01/07/2026 09:00
- 11:10
HALL: Pola - School of Journalism
Contact:
Giordan G.
Chair:
Giordan G.
Urban societies worldwide are being reshaped by cultural and religious pluralization driven by migration and broader social change, prompting municipal governments, faith communities, and other stakeholders to play an increasingly active role in governing religious diversity. This urban governance involves a wide range of policy interventions and regulatory mechanisms. However, the relationship between interreligious dialogue and freedom of and from religion remains underexplored, particularly where dialogue functions not only as an object of governance or a mode of interreligious communication, but as a social practice that contributes to the establishment of norms for more equal and inclusive urban public spaces.

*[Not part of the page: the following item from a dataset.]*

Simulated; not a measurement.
{"material": "amorphous SiO₂/largely crystalline HfO₂ with an oxide layer of 75% Tb and 25% Ti", "family": "dipole layers between amorphous silica and largely crystalline hafnia", "design": {"dopant": "Ti", "codopant": "Tb", "share": 75}, "added_cations_1e14_per_cm2": {"Tb": 5.44, "Ti": 1.81}, "method": "Learned potentials made this structure. NEP89 quenched the two films, and PET-MAD relaxed them, and then, with every mass set to 25 u, melted the middle of the stack at 5000 K, held it at 3200 K for 4.5 ps, cooled it to 1400 K in 9 ps and then to 100 K, and relaxed it. r²SCAN in our DFT code at 500 eV (PAW, Γ point, dipole correction) then relaxed it for up to 12 steps, towards 0.12 eV/Å. Atoms tagged 0 stayed where the potentials put them, and those tagged 2 moved as one body. The undoped stacks' and crystalline oxides' values were calculated beforehand in our DFT code, with the same PAW files. A threshold shift is the vacuum step of a blank, which is the same stack with a layer of HfO₂, less this stack's. The learned potential is poor for open 4f shells, so it melted Y in place of Tb, and only the DFT relaxation tells the two apart. There Tb is trivalent, with its 4f electrons held in the core, so their levels are left out of the gap.", "check_against_measurements": {"summary": "This method missed its check against measured shifts twice. At first, against the stack with no layer, only three of La, Al, Y, Mg and Sc had the right sign, where four were asked. The blank was brought in after that, and Ti, Ta, Sr and three lanthanides were tried, the last with Y standing in for them in the melt. Differences between layers were then 0.32 V off (root mean square), where 0.25 was allowed and predicting no change gives 0.44. Against the blank, ten of the 11 shifts were too negative, and two of the three measured as positive weren't reproduced. The most negative shift was about twice the largest reported for it, and for the four new elements with negative measured shifts, differences were no better than predicting none. So the check supports a large change's direction, and not its size. Most measured doses are unknown, and two values are inferred from abstracts. The other elements, and the gap, thickness and energy, are unchecked.", "properties": {"threshold shift": {"bar": "missed, with differences between layers 0.32 V off, where 0.25 was allowed and predicting no change gives 0.44, and two of three measured positive shifts not reproduced", "least_change_taken_as_resolved": "0.75 V"}}}, "limits": "There is no silicon channel, gate metal or fixed charge, and the layer was put at the interface by hand. The potentials have no explicit long-range electrostatics. PET-MAD's energies favour large dipoles more than r²SCAN's do, so it probably exaggerates differences between layers. The slab's free faces can set its gap. The melt's height is fixed by an assumed volume for each oxide, which the added thickness mostly repeats.", "caution": "Some of these results are doubtful; see the notes after them.", "zero_of_the_shifts": "The blank only adds HfO₂ to HfO₂, which should shift nothing, yet its vacuum step lies 0.26 ± 0.05 V from that of the stack with no layer, for an unknown cause. So the zero of these shifts is unsure by about that much, and those from the blank were mostly more negative than the measured ones. This layer's mean shift is negative from the blank and positive from the stack with no layer, so the calculation doesn't show which way it moves a threshold.", "cells": 128, "threshold_shift_V": {"mean": -0.257, "standard_error": 0.068}, "added_thickness_angstrom": {"mean": 2.535, "standard_error": 0.025}, "slab_gap_r2SCAN_plus_HSE06_opening_eV": {"mean": 4.547, "standard_error": 0.084}, "energy_per_cation_from_crystalline_oxide_eV": {"mean": -0.107, "standard_error": 0.034}, "single_cells_shifts_V": [0.15, 0.02, 0.1, -0.72, 0.31, 1.08, 0.19, 0.22, -0.64, 0.05, -0.31, 0.18, 1.38, -1.05, -0.2, -0.53, -0.9, 0.06, -1.46, 0.34, -0.28, 0.5, -1.05, 0.05, -0.09, -0.36, -0.48, -1.41, -0.45, -0.31, -0.49, -0.66, -0.4, -0.25, -0.65, 0.43, -0.71, 0.18, -0.4, -0.64, -1.37, -0.03, 0.08, -1.23, -0.2, 0.15, -0.98, 0.43, 0.43, -0.39, 0.35, -0.27, 0.74, 0.94, 0.23, 1.37, 0.53, -2.25, -0.34, -0.64, 0.23, 0.0, 0.35, -0.75, -0.67, -0.68, -1.16, -1.1, -0.02, 0.57, -1.76, 1.76, 1.32, 1.68, 0.3, -0.86, -0.43, -1.74, 0.26, -1.26, -0.57, -0.61, 0.28, -0.26, 0.34, -0.52, -0.99, -0.69, -0.52, -0.4, 0.56, -0.37, -2.02, -0.65, 0.23, 0.4, -1.72, -0.24, -0.36, 0.11, -1.49, -0.47, 0.45, -1.46, -2.01, -0.35, 0.0, -1.02, 0.17, 0.53, 0.52, -0.51, -0.94, -0.81, 0.25, -0.82, -1.36, 0.19, -0.66, -1.14, 0.24, -0.52, 0.28, 0.8, -0.85, 0.3, 0.22, 1.26], "report": "Means over 128 cells, each ± its standard error. Learned potentials melted, quenched and relaxed them, and r²SCAN relaxed their middles further.\nThreshold shift from the blank: −0.26 ± 0.07 V. Single cells scatter by 0.76 V, with quartiles of −0.68, −0.30 and +0.24 V.\nThat is a dipole of −0.09 ± 0.02 D for each added cation, counted positive where the hafnia's side is positive.\nFrom the stack with no layer, the shift would be +0.01 ± 0.07 V. The check against measurements didn't settle which zero is better. The two zeros give opposite signs here.\nFormal ionic charges on the same atoms, with no electronic screening, would give −0.28 ± 0.30 V from the blank.\nIn 4 of the cells, HSE06 at fixed atoms moves the shift by +0.01 ± 0.01 V. That isn't included.\nNo measured shift was compared for Tb.\nMeasured with Ti alone, in other stacks: about +0.25 V for 1 nm of its oxide (Maeng et al., Applied Physics Letters 96, 082905, 2010).\nTb: effective coordination number 5.3, with Tb–O bonds of 2.28 Å. Of its oxygens, 43% also bind Si and 56% Hf. Its depths have a standard deviation of 2.0 Å.\nTi: effective coordination number 4.3, with Ti–O bonds of 1.87 Å. Of its oxygens, 30% also bind Si and 52% Hf. Its depths have a standard deviation of 1.6 Å.\nAgainst the stack with no layer, Si–O–Si bridges change by −2.5 ± 0.2 a cell, and oxygens on just one Si by +5.0 ± 0.4. Against the blank, whose HfO₂ itself opens about two bridges, they change by −0.4 ± 0.2 and +0.9 ± 0.4.\nThickness added to the stack with no layer: +2.53 ± 0.03 Å. The melt was held 2.65 Å taller, by an assumed 36.5 Å³ for each added cation with its oxygen, so this thickness mostly repeats an input.\nGap of the whole slab: 4.55 ± 0.08 eV, against 5.09 in the blank. It is r²SCAN's mean of 3.29 eV, plus the 1.26 eV that HSE06 adds in 4 of the cells.\nIn r²SCAN the highest filled state lies 95% on O, with 19% in the two unmelted outer layers. In r²SCAN the lowest empty state lies 67% on Ti, 24% on O, 5% on Hf, with 6% in the two unmelted outer layers. A state's shares are as our DFT code divides it among the atoms, and another division would give other shares.\nEnergy to take in a cation from Tb₂O₃ (space group 206, relaxed in r²SCAN in VASP) and TiO₂ (space group 136, relaxed in r²SCAN in VASP): −0.11 ± 0.03 eV. It includes what the fast quench leaves in the glass.\nThe learned potential is poor for open 4f shells, so it melted Y in place of Tb, and only the DFT relaxation tells the two apart. There Tb is trivalent, with its 4f electrons held in the core, so their levels are left out of the gap.\nr²SCAN's root mean square force on the melted atoms was 0.21 eV/Å before it relaxed them. The largest force left in a cell has a median of 0.10 eV/Å, and is at most 4.36.", "notes_on_the_results": {"known_limit": "Where our DFT code holds a lanthanide's 4f shell in the core, it uses pslibrary's PAW files with an added f projector. That projector was set by agreement with VASP, so a repeat in VASP isn't wholly independent. "}, "run_times": ["melt and quench of 2 cells with the learned potential PET-MAD, 64 runs (165 atoms): 2,053 to 5,616 s each on 4 vCPUs (AMD EPYC, Intel Xeon).", "r²SCAN relaxation in our DFT code, 128 runs (165 atoms): 130 to 933 s each on 16 vCPUs (AMD EPYC, Intel Xeon).", "HSE06 single point in our DFT code, 4 runs (165 atoms): 661 to 766 s each on 16 vCPUs (AMD EPYC)."]}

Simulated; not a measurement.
{"formula": "Ca2NpO5", "space_group": "C2/c", "property": "band gap", "method": {"name": "HSE06, without phonons or spin–orbit coupling", "program": "dft", "known_error": "We have no test on such magnets, and in our tests on four magnetic dioxides of actinides HSE06 missed the measured gap by 0.3 eV on average."}, "notes": ["The least direct gap is taken within one spin.", "Spin–orbit coupling, which is left out, splits a partly filled f shell, and may change this gap markedly.", "Coordinates of k are in the reciprocal axes of the conventional cell.", "The remaining notes are on the crystal's structure and ground state.", "A partly filled 5f shell has several states in r²SCAN, and a calculation can end in one that is up to 0.1 eV per atom above the lowest, with another gap and another ranking of the magnetic orders.", "The ground state's moments on neptunium are the spins alone, without the orbital moments that spin–orbit coupling brings. The real moments on neptunium, and their order, may be quite different, or they may vanish.", "r²SCAN puts the filled 5f levels of neptunium too high and the empty ones too low, so the real gap may be much wider than r²SCAN's, as it was by 1.5 to 2 eV in our tests of three dioxides.", "r²SCAN can choose the wrong magnetic order, or give one to a crystal that really has none."], "caution": "The crystal's structure or ground state is in some doubt; see the notes after the results.", "values": {"band_gap_eV": 3.83, "gap_type": "between opposite spins", "valence_top_at": "zone-boundary point k = (1, 0, 0)", "conduction_bottom_at": "zone-boundary point k = (1, 0, 0)", "least_direct_gap_eV": 3.88, "least_direct_gap_at": "zone-boundary point k = (1, 0, 0)", "band_gap_with_spin_orbit_eV": null}, "structure": {"cell": {"a": 11.9, "b": 5.603, "c": 7.922, "beta": 114.46}, "sites": [["Ca", "8f", 0.1375, 0.4996, 0.2563], ["Np", "4a", 0, 0, 0], ["O", "4e", 0, 0.1843, 0.25], ["O", "8f", 0.072, 0.3088, 0.9604], ["O", "8f", 0.1667, 0.1393, 0.6436]], "relaxed_in": "r²SCAN", "starting_structure": "a calculated one from the Alexandria database"}, "ground_state": {"method": "r²SCAN", "program": "dft", "energy_above_hull_meV_per_atom": 13, "band_gap_eV": 1.93, "band_gap_with_spin_orbit_eV": 1.61, "magnetic_order": "ferromagnetic", "kind_of_order_is_decided_in_this_method": false}, "notes_on_the_results": {"notes": ["The valence top is in the minority spin, and the conduction bottom in the other.", "HSE06 with spin–orbit coupling isn't set up here for magnets. The change that the coupling makes in r²SCAN would leave a gap of 3.52 eV, but what it does to this partly filled shell there needn't hold in HSE06.", "The remaining notes are on the crystal's structure and ground state.", "The crystal lies 13 meV per atom above another structure of this formula, one built by analogy in space group P2_1/c.", "The magnetic order is undecided, since the lowest states are too close to rank with confidence.", "The gap depends on the order: in r²SCAN and on the same k-points, another state, with opposed spins and no net moment, has a gap that is 0.11 eV wider."]}, "run_times": {"this_property": ["HSE06 single point with band energies, 2 runs (16 atoms, 30 k-points, bands at 5 k-points, spin-polarised): 2.8 to 3.0 min each on 16 vCPUs (Intel Xeon).", "PBEsol+U single point, 2 runs (16 atoms, 12 k-points, spin-polarised): 7 to 8 s each on 4 vCPUs (AMD EPYC).", "PBEsol+U search for the lowest filling of the orbitals (16 atoms, 12 k-points, spin-polarised, light settings): 78 s on 4 vCPUs (AMD EPYC).", "Together these used 98 vCPU-minutes."]}}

This panel brings together five contributions that discuss how the governance of religious diversity is grounded in various Italian cities, and how freedom of/from religion is socially constructed in urban societies. Marco Bontempi analyzes sacred art museums as dialogical spaces where religious identities are enacted through performative interaction. Olga Breskaya and Giuseppe Giordan explore the meanings of religious freedom as an outcome of the interaction among multiple social actors who continuously define and reshape it through interreligious dialogue. Maddalena Colombo and Giulia Mezzetti examine the management of interreligious dialogue in Brescia, emphasizing tensions between participation and neutrality in a highly diverse urban setting. Matteo Di Placido and Stefania Palmisano conceptualize the interreligious field as a semi-autonomous space structured by institutional logics, ideological projects, and struggles over resources. Marco Guglielmi and Stefano Sbalchiero show how religious freedom and interreligious dialogue are framed in the Italian press, highlighting the role of media narratives in shaping public understandings of religious freedom and interreligious dialogue.